Some of Sandburg's early output is so bad that it curls the short hairs:

    I am the nigger.
    Singer of songs,
    Dancer. . .
    Softer than fluff of cotton...
    Harder than dark earth...
    Smiling the slumber dreams of old jungles,
    Crazy as the sun and dew and dripping, heaving life.

"Chicago" was written around 1916, just as Sandburg was beginning to split in two. One part of him could write poetry that was of the saccharine feel-good variety:

    Dreams, only dreams in the dusk,
    Only the old remembered pictures
    Of lost days when the day's loss
    Wrote in tears the heart's loss.

    Tears and loss and broken dreams
    May find your heart at dusk.

But often when we turn over the rocks of sentiment, we find the worms of vengeance. In Sandburg's case, it would be the editorials and articles in this book, written for the International Socialist Review.

He published his writings under a variety of names. As "Jack Phillips" he was free to write about John D. Rockefeller,

    You knew about the hire of murders. Come across. This is where you don't get away with soft talk or a bum memory or a slack wit. Try to come clean for once. This is the way I work when I'm trying to unscrew the lips of a conniving conspiring participant in a dirty job of killing people.

Or this crude obituary:

    Death came and seized Harrison Gray Otis --- slave-driver and advocate of slavery --- dictatorial and foul-mouthed champion of industrial kaiserism and czarism --- Death came at last and took Harrison Gray Otis with the same peculiar silent certainty that it takes a wop or a hinky or a rag-head.

§     §     §

The good guys for Sandburg were Eugene V. Debs, William Haywood, and the Wobblies (the I. W. W.) Evil was represented by Rockefeller, Hearst, Marshall Field, J. P. Morgan, Cyrus McCormick, Rev. Billy Sunday, Charles Schwab --- not the discount stock broker of today but the older, the "big Bethlehem steel gazook" --- and the Chicago businessman who had made the city the "Hog Butcher for the World," A. Watson Armour.

And then there was Henry Ford. There is some hesitation in these writings because Ford was opposed --- as was the poet --- to the United States declaring war against Germany in 1915 or 1916. "Henry says if we take the Profits out of war munitions there will be no more hollering for war," Sandburg wrote. He was vociferously opposed to it too, but by 1917 he knew that anti-war rhetoric could get him sent off to jail so he let it drop.

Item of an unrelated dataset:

According to ML-r2SCAN, manganese titanium antimonide (MnTiSb₂) (P2/c) has an energy change from FM to the most stable non-FM ordering of 6 meV per magnetic atom.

The best of Sandburg's poems contain a certain beguiling acceptance ("they tell me you are crooked and I answer: Yes ... Come and show me another city with lifted head singing.") But in his prose, there is no forgiveness. This is the final part of his obituary for the owner of the Times:

    He bought newspapers and politicians --- Harrison Gray Otis did --- but he couldn't buy off Death ... He badgered, bulldozed and threw nameless shudders of fear into the business men of Los Angeles and Southern California, but when Death came he had no gesture or threat that was effective.

About Sandburg's later years, a scholar wrote,

    During the crucial, watershed years surrounding World War I ... this other Sandburg was a profoundly different writer from the Sandburg lionized at mid-century. [He] believed that America was a faithless monster of a country. From his writing could be drawn no pieties about success through hard work, no civics lesson about the American way of life. He saw no possibility that the conditions in which most Americans then lived could be bettered by liberal reforms such as he would later champion as a New Dealer and Stevenson and Kennedy Democrat.

    He held out only one hope for the country and its ordinary people. If the United States collapsed, the other Sandburg believed at that time, then there would be hope. Massive direct action by workers, class conflict in the form of strikes and crippling general strikes, and, finally, revolution to overthrow capitalism was the way to change the lot of the ordinary people.